A “Moral Horror” Story About Growing Up
Alien movies may have raked in more than half a billion dollars at the box office over the past 45 years, but Hawley wanted to get back to the practical effects and personal fears that infused Ridley Scott’s original film. “People feel maybe at a certain price point, now you can stop putting a camera on a rolling chair—you can stop with the guerrilla techniques—but for me it’s always whatever solves the problem,” he says.
In the first episode, when he needed the xenomorph to slide into view through a doorway, Hawley put the suit performer in a rolling chair. When watching dailies, he would sometimes hum a tune into his phone and send it to his composer, Jeff Russo. “It’s a very hands-on process, and I think you feel that,” Hawley says. “It doesn’t feel like this is some soulless exercise written by cash registers.”

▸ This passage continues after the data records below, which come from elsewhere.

Relaxed point defects in SrHfGeO5 (C2/c)

Each is one defect in a periodic cell, named by the atoms that it adds and removes. Nearby atoms may have rearranged, and its site needn't be the most stable one. Unless it was free, the lattice is the bulk crystal's, which may come from another functional.

Ti in place of one Hf atom (Ge10Hf9O50Sr10Ti, charge +2), loosely relaxed in r2SCAN:
80
Lattice="6.4934 4.6574 -6.8767 7.4484 4.6574 6.9051 10.4563 -4.6574 0.0213" pbc="T T T"
O 15.978 0.571 -5.362
Ge 12.736 1.673 -5.158
Sr 9.252 3.007 -5.077
O 4.655 2.707 -4.209
O 11.633 2.691 -4.189
O 13.53 0.574 -4.011
O 10.096 5.776 -3.698
Hf 15.404 -0.062 -3.354
Hf 12.182 4.565 -3.444
O 6.919 4.074 -2.877
O 14.012 4.058 -2.877
O 10.372 -0.636 -2.79
O 8.844 1.929 -2.69
O 15.814 1.904 -2.724
O 12.409 6.538 -2.658
Ge 10.73 7.005 -2.392
Ge 7.724 2.934 -1.752
O 11.175 4.025 -1.795
Ge 11.263 -1.706 -1.699
O 7.714 -0.756 -1.713
O 14.723 -0.693 -1.681
Sr 4.25 1.549 -1.745
Sr 11.198 1.571 -1.724
Ge 14.76 2.93 -1.713
O 18.203 3.93 -1.681
Sr 14.679 6.285 -1.606
Sr 17.964 1.522 -1.427
O 10.017 6.526 -0.856
O 6.598 1.91 -0.834
O 13.591 1.958 -0.8
O 10.269 -2.753 -0.654
O 17.057 6.594 -0.713
O 5.028 -0.607 -0.601
O 12.066 -0.567 -0.595
O 8.517 3.982 -0.555
O 15.55 4.025 -0.579
Ti 0.275 0.033 -0.011
Hf 6.943 -0.027 -0.036
Hf 13.941 0.049 0.04
Hf 10.47 4.616 -0.014
Hf 17.462 4.657 0.038
O 22.732 4.586 0.384
O 15.923 0.66 0.534
O 8.819 0.638 0.646
O 12.37 5.305 0.587
O 19.39 5.26 0.585
O 7.34 -1.935 0.8
O 14.307 -1.92 0.765
O 1.965 0.552 0.817
O 10.818 2.706 0.773
O 14.346 7.453 0.779
O 17.821 2.73 0.86
Sr 6.311 3.071 1.574
Sr 20.244 3.071 1.648
Sr 9.681 -1.54 1.673
O 6.055 0.653 1.652
Ge 9.68 1.735 1.744
O 9.672 5.315 1.695
Ge 13.222 6.399 1.705
Ge 13.174 -2.801 1.783
O 13.24 0.678 1.77
Ge 16.678 1.712 1.768
Sr 13.187 3.093 1.772
O 16.708 5.296 1.767
O 11.963 -1.845 2.61
O 8.573 2.736 2.715
O 15.541 2.693 2.702
O 14.035 5.287 2.829
O 10.501 0.638 2.866
O 17.467 0.58 2.886
Hf 8.946 4.693 3.411
Hf 12.37 0.041 3.48
Hf 15.922 4.613 3.478
O 14.345 -0.669 4.022
O 10.797 4.016 4.091
O 19.802 1.942 4.229
O 12.807 1.933 4.262
Ge 11.675 2.933 5.197
Sr 15.266 1.471 5.253
O 8.097 4.1 5.256

Ti in place of one Hf atom (Ge10Hf9O50Sr10Ti, charge +4), loosely relaxed in r2SCAN:
80
Lattice="6.4934 4.6574 -6.8767 7.4484 4.6574 6.9051 10.4563 -4.6574 0.0213" pbc="T T T"
Ti 6.878 4.576 -6.357
O 16.17 0.602 -5.25
Ge 12.736 1.667 -5.158
Sr 9.415 2.923 -5.017
O 4.612 2.705 -4.264
O 13.573 0.545 -4.078
O 11.691 2.677 -4.126
O 10.132 5.818 -3.615
Hf 15.407 -0.079 -3.356
Hf 12.207 4.585 -3.415
O 10.403 -0.596 -2.913
O 6.9 4.038 -2.858
O 14.049 4.047 -2.886
O 8.829 1.91 -2.69
O 15.783 1.872 -2.649
O 12.449 6.571 -2.606
Ge 10.767 7.051 -2.34
Ge 11.334 -1.624 -1.862
O 11.187 4.011 -1.797
O 7.771 -0.738 -1.672
O 14.659 -0.724 -1.698
Sr 4.26 1.523 -1.733
Sr 11.141 1.58 -1.664
Ge 7.721 2.92 -1.739
Ge 14.722 2.907 -1.669
O 18.154 3.935 -1.678
Sr 14.74 6.245 -1.66
Sr 17.991 1.517 -1.472
O 6.6 1.903 -0.809
O 13.537 1.934 -0.782
O 10.06 6.557 -0.804
O 10.303 -2.756 -0.714
O 5.056 -0.651 -0.609
O 11.991 -0.629 -0.586
O 8.535 3.982 -0.563
O 17.015 6.581 -0.648
O 15.486 4.026 -0.545
Hf 6.95 -0.022 -0.009
Hf 13.924 0.018 0.034
Hf 10.48 4.608 -0.047
Hf 17.417 4.618 0.049
O 12.414 5.254 0.549
O 15.851 0.643 0.564
O 19.348 5.276 0.587
O 8.798 0.622 0.701
O 7.34 -1.965 0.777
O 14.282 -1.945 0.767
O 10.799 2.707 0.798
O 17.773 2.701 0.855
O 14.313 7.409 0.857
O 2.071 0.467 0.995
Sr 6.292 3.06 1.551
O 6.014 0.637 1.665
O 13.154 0.626 1.748
Sr 13.215 3.038 1.681
Sr 20.157 3.075 1.675
O 9.766 5.327 1.696
Ge 9.663 1.736 1.764
Ge 16.632 1.695 1.775
O 16.613 5.262 1.757
Ge 13.157 6.299 1.76
Ge 13.215 -2.773 1.88
Sr 9.532 -1.531 1.934
O 11.922 -1.873 2.636
O 8.548 2.755 2.725
O 17.491 0.557 2.835
O 15.513 2.649 2.761
O 10.423 0.653 2.943
O 13.945 5.222 2.911
Hf 8.952 4.708 3.297
Hf 12.301 0.03 3.469
Hf 15.871 4.608 3.483
O 14.306 -0.649 4.042
O 19.815 1.955 4.141
O 12.691 1.965 4.207
O 10.585 4.01 4.289
Sr 14.933 1.564 5.201
Ge 11.608 2.919 5.244
O 8.015 4.407 5.386
O 17.295 0.563 5.657

Ti in place of one Hf atom (Ge10Hf9O50Sr10Ti, charge -2, atomic moments summing to 1.5 μB), loosely relaxed in r2SCAN:
80
Lattice="6.4934 4.6574 -6.8767 7.4484 4.6574 6.9051 10.4563 -4.6574 0.0213" pbc="T T T"
O 16.267 0.622 -5.161
Sr 9.16 3.114 -5.188
Ge 12.707 1.708 -5.147
O 4.62 2.701 -4.194
O 11.585 2.714 -4.188
O 13.539 0.601 -4.026
O 10.042 5.269 -4.029
Hf 15.472 0.001 -3.462
Hf 8.478 0.001 -3.43
Hf 11.941 4.661 -3.417
O 10.401 -0.597 -2.83
O 6.929 4.057 -2.845
O 13.857 4.085 -2.797
O 15.818 1.957 -2.686
O 8.844 1.935 -2.647
O 12.305 6.595 -2.643
Ge 11.206 -1.713 -1.685
O 7.72 -0.679 -1.711
O 14.725 -0.659 -1.711
Sr 4.223 1.591 -1.701
Sr 11.212 1.583 -1.709
Sr 18.189 1.584 -1.714
Ge 7.72 2.949 -1.699
Ge 14.705 2.964 -1.711
O 11.168 3.984 -1.702
O 18.178 3.989 -1.697
Ge 21.666 2.957 -1.639
Sr 14.633 6.288 -1.604
O 6.595 1.937 -0.751
O 13.583 1.949 -0.753
O 10.079 -2.68 -0.733
O 10.069 6.58 -0.745
O 17.057 6.599 -0.74
O 5.056 -0.595 -0.581
O 12.043 -0.58 -0.581
O 8.512 4.061 -0.553
O 15.51 4.064 -0.561
O 22.433 4.039 -0.489
Hf 6.976 -0.006 0.016
Hf 13.965 0.008 0.007
Hf 10.439 4.65 0.039
Hf 17.428 4.663 0.031
O 1.978 0.621 0.528
O 8.893 0.594 0.608
O 15.891 0.597 0.6
O 12.361 5.237 0.626
O 19.349 5.25 0.627
O 7.347 -1.943 0.785
O 14.337 -1.92 0.795
O 10.822 2.708 0.798
O 17.809 2.72 0.795
O 14.322 7.341 0.779
Sr 9.772 -1.632 1.647
O 6.224 0.669 1.742
O 13.234 0.675 1.747
Ge 2.739 1.7 1.684
Ge 16.683 1.709 1.745
Ge 13.196 6.371 1.732
Ge 9.7 1.694 1.757
Sr 6.218 3.072 1.756
Sr 13.191 3.076 1.755
Sr 20.173 3.067 1.758
O 9.681 5.316 1.758
O 16.685 5.338 1.757
O 12.1 -1.938 2.688
O 8.587 2.701 2.735
O 15.56 2.723 2.693
O 10.546 0.572 2.844
O 17.475 0.6 2.891
O 14.004 5.255 2.875
Hf 12.463 -0.004 3.463
Hf 8.933 4.656 3.509
O 14.361 -0.612 4.077
O 10.867 4.057 4.071
O 12.82 1.942 4.233
O 19.781 1.957 4.24
Sr 15.246 1.544 5.23
Ge 11.698 2.949 5.192
O 8.141 4.035 5.209
Ti 7.45 4.656 6.904

Ti in place of one Hf atom (Ge10Hf9O50Sr10Ti, charge -1, atomic moments summing to 0.9 μB), loosely relaxed in r2SCAN:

Earlier this year, Hawley told the New York Times he’d “rather fail horribly than be middle of the road” and that writers “have to take the big creative swings.” When WIRED asks about the biggest swing he took with Alien: Earth, Hawley doesn’t hesitate.
“It was actors playing children in adult bodies,” he says, which initially made some collaborators nervous about the series. “When we think of children in adult bodies we think of Will Ferrell. We think of Elf. But I knew children are super noble and truthful and honorable, and if they’re written correctly, and if the actors understand the assignment, then you get the best of both worlds.”
The result of Hawley’s swing is one of the most fascinating science-fiction TV series of the decade that poses compelling questions about the future, what it means to be human, and how children become—or don’t become—adults.
“For these children who were human and have now been put into synthetic bodies, humanity is now a choice,” Hawley says. “What are these children going to choose?”